Upon taking office, Xi vowed to crack down on "tigers and flies", that is, high-level officials and local civil servants alike. Most of the officials investigated were removed from office and faced accusations of bribery and abuse of power, although the range of alleged abuses varied widely. The campaign 'netted' over 120 high-ranking officials, including about a dozen high-ranking military officers, several senior executives of state-owned companies, and five national leaders.[1][2] As of 2023, approximately 2.3 million government officials have been prosecuted.[3]:129 The campaign is part of a much wider drive to clean up malfeasance within party ranks and shore up party unity. It has become an emblematic feature of Xi Jinping's political brand.

We should continue to catch "tigers" as well as "flies" when dealing with cases of leading officials in violation of Party discipline and state laws as well as misconduct and corruption problems that directly affect the people's interests. All are equal before the law and Party discipline; whoever is involved in a corruption case must be thoroughly and impartially investigated.

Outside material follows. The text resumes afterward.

2.21, 26.2], [3.78, 14.75, 26.59], [2.8, 5.3, 26.33], [1.4, 12.62, 26.8], [4.75, 2.56, 27.3], [1.3, 9.08, 27.27], [4.05, 7.41, 27.29], [5.15, 14.36, 27.39], [2.66, 14.84, 27.79], [1.49, 6.82, 27.57], [1.01, 0.78, 27.51], [4.48, 4.73, 41.28], [4.52, 1.79, 41.3], [1.77, 5.9, 40.49], [3.15, 3.28, 39.59], [0.43, 3.27, 39.59], [4.48, 5.9, 38.6], [1.8, 1.96, 37.7], [1.78, 4.59, 37.7], [4.5, 3.27, 36.73], [0.41, 5.9, 35.78], [3.12, 5.9, 35.78], [1.78, 3.27, 34.83], [4.48, 4.6, 33.9], [4.53, 1.95, 33.9], [1.76, 5.92, 32.98], [3.16, 3.27, 32.05], [0.43, 3.3, 32.05], [4.46, 5.9, 31.1], [1.85, 1.9, 30.24], [1.72, 4.54, 30.23], [4.47, 3.24, 29.29], [4.41, 15.25, 41.28], [4.46, 12.31, 41.3], [1.8, 0.64, 40.49], [3.08, 13.8, 39.59], [0.37, 13.79, 39.59], [4.52, 0.64, 38.6], [1.73, 12.48, 37.7], [1.71, 15.11, 37.7], [4.43, 13.8, 36.73], [0.44, 0.64, 35.78], [3.15, 0.64, 35.78], [1.72, 13.79, 34.83], [4.45, 15.08, 33.86], [4.42, 12.45, 33.86], [1.84, 0.65, 32.96], [3.07, 13.81, 32.0], [0.39, 13.78, 31.99], [4.63, 0.65, 31.11], [1.64, 12.3, 30.26], [1.91, 15.22, 30.12], [4.42, 13.88, 29.4], [4.44, 9.99, 41.28], [4.49, 7.05, 41.3], [1.74, 11.16, 40.49], [3.12, 8.54, 39.59], [0.4, 8.53, 39.59], [4.45, 11.17, 38.6], [1.76, 7.22, 37.7], [1.75, 9.85, 37.7], [4.47, 8.53, 36.73], [0.38, 11.16, 35.78], [3.09, 11.16, 35.78], [1.75, 8.53, 34.83], [4.44, 9.84, 33.82], [4.47, 7.22, 33.89], [1.71, 11.14, 32.9], [3.08, 8.56, 31.96], [0.36, 8.57, 31.95], [4.38, 11.13, 31.0], [1.72, 7.15, 30.36], [1.65, 9.92, 29.87], [4.32, 8.48, 29.16]], "relaxed_positions_A": [[4.16, 8.81, 6.7], [4.36, 2.79, 6.9], [2.6, 10.46, 6.91], [-0.06, 10.71, 7.27], [1.25, 2.45, 7.13], [4.0, 0.8, 7.51], [0.51, 7.66, 7.36], [3.93, 12.67, 7.91], [2.92, 4.25, 8.1], [1.4, 10.67, 8.01], [3.04, 7.55, 8.22], [0.16, 4.46, 8.17], [1.49, 3.54, 8.3], [5.3, 14.54, 8.58], [1.48, 7.85, 8.65], [4.06, 15.57, 8.76], [1.75, 12.05, 8.74], [2.79, 14.56, 8.9], [1.4, 9.43, 9.08], [4.2, 5.78, 9.55], [1.45, 2.93, 9.85], [1.0, 6.94, 9.88], [4.53, 12.32, 9.99], [4.27, 0.71, 10.11], [1.28, 13.65, 10.49], [3.96, 10.02, 11.07], [2.75, 4.85, 11.23], [3.74, 7.36, 11.32], [1.52, 3.78, 11.23], [4.14, 11.61, 11.38], [0.16, 4.64, 11.51], [4.21, 0.27, 11.66], [-0.08, 15.01, 12.01], [2.79, 12.22, 12.05], [3.97, 8.76, 12.06], [2.75, 15.26, 12.09], [1.4, 6.82, 12.21], [-0.04, 11.92, 12.38], [1.87, 2.88, 12.53], [4.5, 1.54, 12.62], [5.34, 8.67, 12.95], [2.75, 8.84, 13.16], [4.08, 3.81, 13.35], [1.36, 0.88, 13.51], [4.07, 13.66, 13.78], [1.35, 10.73, 13.94], [2.68, 5.7, 14.13], [0.09, 5.87, 14.34], [0.93, 13.0, 14.68], [3.55, 11.66, 14.77], [0.04, 2.62, 14.92], [4.02, 7.72, 15.08], [2.58, 15.06, 15.21], [1.45, 5.78, 15.24], [2.63, 2.32, 15.25], [-0.01, 15.32, 15.28], [1.21, 14.27, 15.63], [5.3, 9.88, 15.74], [1.28, 2.92, 15.93], [3.94, 10.74, 16.03], [1.74, 7.15, 16.04], [2.71, 9.69, 16.14], [1.45, 4.51, 16.24], [4.11, 0.99, 16.72], [1.22, 13.83, 17.19], [0.89, 2.11, 17.27], [4.54, 7.59, 17.31], [4.11, 11.64, 17.38], [1.32, 8.71, 17.85], [3.98, 5.18, 18.33], [2.71, 0.0, 18.43], [3.69, 2.54, 18.54], [1.39, 14.73, 18.54], [4.15, 6.77, 18.64], [0.03, 15.59, 18.83], [4.12, 11.21, 18.94], [5.34, 10.16, 19.29], [2.79, 7.38, 19.33], [3.97, 3.91, 19.34], [2.75, 10.42, 19.37], [1.4, 1.97, 19.49], [5.38, 7.08, 19.66], [1.78, 13.81, 19.81], [4.4, 12.47, 19.9], [5.34, 3.82, 20.23], [2.75, 3.99, 20.44], [3.98, 14.75, 20.63], [1.26, 11.81, 20.79], [4.07, 8.82, 21.06], [1.35, 5.88, 21.22], [2.68, 0.85, 21.41], [0.09, 1.02, 21.62], [0.93, 8.15, 21.96], [3.55, 6.81, 22.05], [-0.05, 13.55, 22.2], [4.02, 2.88, 22.36], [2.58, 10.21, 22.49], [1.45, 0.94, 22.5], [2.48, 13.2, 22.62], [-0.0, 10.45, 22.59], [1.22, 9.4, 22.95], [5.31, 5.06, 23.06], [1.14, 13.86, 23.27], [3.95, 5.93, 23.31], [1.7, 2.36, 23.21], [2.74, 4.85, 23.34], [1.36, 15.47, 23.53], [4.0, 11.81, 24.06], [1.14, 8.91, 24.52], [0.63, 13.2, 24.65], [4.5, 2.72, 24.68], [4.07, 6.87, 24.64], [1.29, 3.97, 24.94], [4.27, 0.41, 25.95], [2.45, 10.75, 25.82], [3.29, 13.61, 25.56], [1.11, 9.82, 25.89], [3.91, 2.03, 25.99], [-0.11, 10.89, 25.91], [4.17, 6.24, 26.15], [0.15, 5.51, 26.32], [2.32, 2.16, 26.18], [3.8, 14.72, 26.56], [2.92, 5.24, 26.33], [1.4, 12.62, 26.78], [4.76, 2.56, 27.29], [0.97, 8.98, 27.31], [4.03, 7.41, 27.3], [5.16, 14.34, 27.39], [2.69, 14.79, 27.78], [1.63, 6.69, 27.69], [1.03, 0.79, 27.53], [4.5, 4.8, 41.32], [4.54, 1.86, 41.34], [1.79, 5.97, 40.52], [3.17, 3.35, 39.62], [0.45, 3.34, 39.62], [4.5, 5.97, 38.63], [1.82, 2.03, 37.74], [1.8, 4.66, 37.73], [4.52, 3.34, 36.76], [0.43, 5.97, 35.81], [3.14, 5.97, 35.81], [1.8, 3.34, 34.86], [4.5, 4.67, 33.91], [4.53, 2.04, 33.92], [1.78, 5.99, 32.97], [3.18, 3.34, 32.03], [0.43, 3.36, 32.03], [4.5, 5.99, 31.07], [1.87, 1.92, 30.24], [1.78, 4.59, 30.25], [4.49, 3.29, 29.25], [4.43, 15.32, 41.32], [4.48, 12.38, 41.34], [1.82, 0.71, 40.52], [3.1, 13.87, 39.62], [0.39, 13.86, 39.62], [4.54, 0.71, 38.63], [1.75, 12.55, 37.74], [1.73, 15.18, 37.73], [4.45, 13.86, 36.76], [0.46, 0.71, 35.81], [3.17, 0.71, 35.81], [1.74, 13.86, 34.86], [4.46, 15.16, 33.91], [4.45, 12.51, 33.92], [1.85, 0.71, 32.99], [3.11, 13.85, 32.05], [0.38, 13.81, 32.01], [4.62, 0.69, 31.14], [1.69, 12.39, 30.29], [1.86, 15.2, 30.14], [4.37, 13.88, 29.37], [4.46, 10.06, 41.32], [4.51, 7.12, 41.34], [1.76, 11.23, 40.52], [3.14, 8.61, 39.62], [0.42, 8.6, 39.62], [4.47, 11.24, 38.63], [1.78, 7.29, 37.74], [1.77, 9.92, 37.73], [4.49, 8.6, 36.76], [0.4, 11.23, 35.81], [3.11, 11.23, 35.81], [1.77, 8.6, 34.86], [4.47, 9.89, 33.87], [4.48, 7.29, 33.91], [1.74, 11.19, 32.93], [3.13, 8.62, 31.94], [0.39, 8.62, 31.95], [4.41, 11.15, 31.04], [1.76, 7.31, 30.28], [1.81, 10.05, 29.86], [4.61, 8.68, 28.94]], "largest_force_eV_per_A": 0.065}, "notes_on_the_results": {"warnings": ["The slab of La₂Si₂O₇ carries a field, by which its levels are put 0.33 eV lower at the interface than in its middle. The values are less sure for that.", "Alone, the slab of La₂Si₂O₇ has states deep in its gap, as a face that isn't fully reconstructed does. Its bare levels, the dipole and the work may therefore be far from a real surface's, and so may the line-up where the crystals hardly bond."]}, "run_times": ["structure search with the learned potential PET-MAD and D3 (195 atoms): 986 s on 16 vCPUs (AMD EPYC).", "r²SCAN+rVV10 potentials and edges of a bulk crystal in our DFT code (44 atoms): 11 s on 16 vCPUs (AMD EPYC).", "HSE06 band edges of a bulk crystal in our DFT code (44 atoms): 19 s on 60 vCPUs (AMD EPYC).", "r²SCAN+rVV10 relaxation of a slab in our DFT code, 5 runs (195 atoms): 8,731 to 21,896 s each on 16 vCPUs (AMD EPYC, Intel Xeon).", "r²SCAN+rVV10 single point of a slab in our DFT code, 2 runs (195 atoms): 3,895 to 4,144 s each on 16 vCPUs (AMD EPYC).", "r²SCAN+rVV10 relaxation of a slab in our DFT code, 3 runs (63 to 132 atoms): 287 to 498 s each on 16 vCPUs (AMD EPYC).", "r²SCAN+rVV10 single point of a slab in our DFT code, 3 runs (63 to 132 atoms): 56 to 108 s each on 16 vCPUs (AMD EPYC)."]}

— Xi Jinping, "Power Must Be "Caged" by the System", Qiushi January 22, 2013, [4]

Executed largely under the direction of the Central Commission for Discipline Inspection (CCDI) and its Secretary from 2012 to 2017 Wang Qishan along with corresponding military and judicial organs, the campaign was notable in implicating both incumbent and former national-level leaders, including former Politburo Standing Committee (PSC) member Zhou Yongkang and former Central Military Commission (CMC) vice-chairmen Xu Caihou and Guo Boxiong. Such investigations broke the unspoken rule regarding 'PSC criminal immunity' (Chinese: 刑不上常委) that has been the norm since the end of the Cultural Revolution.[5]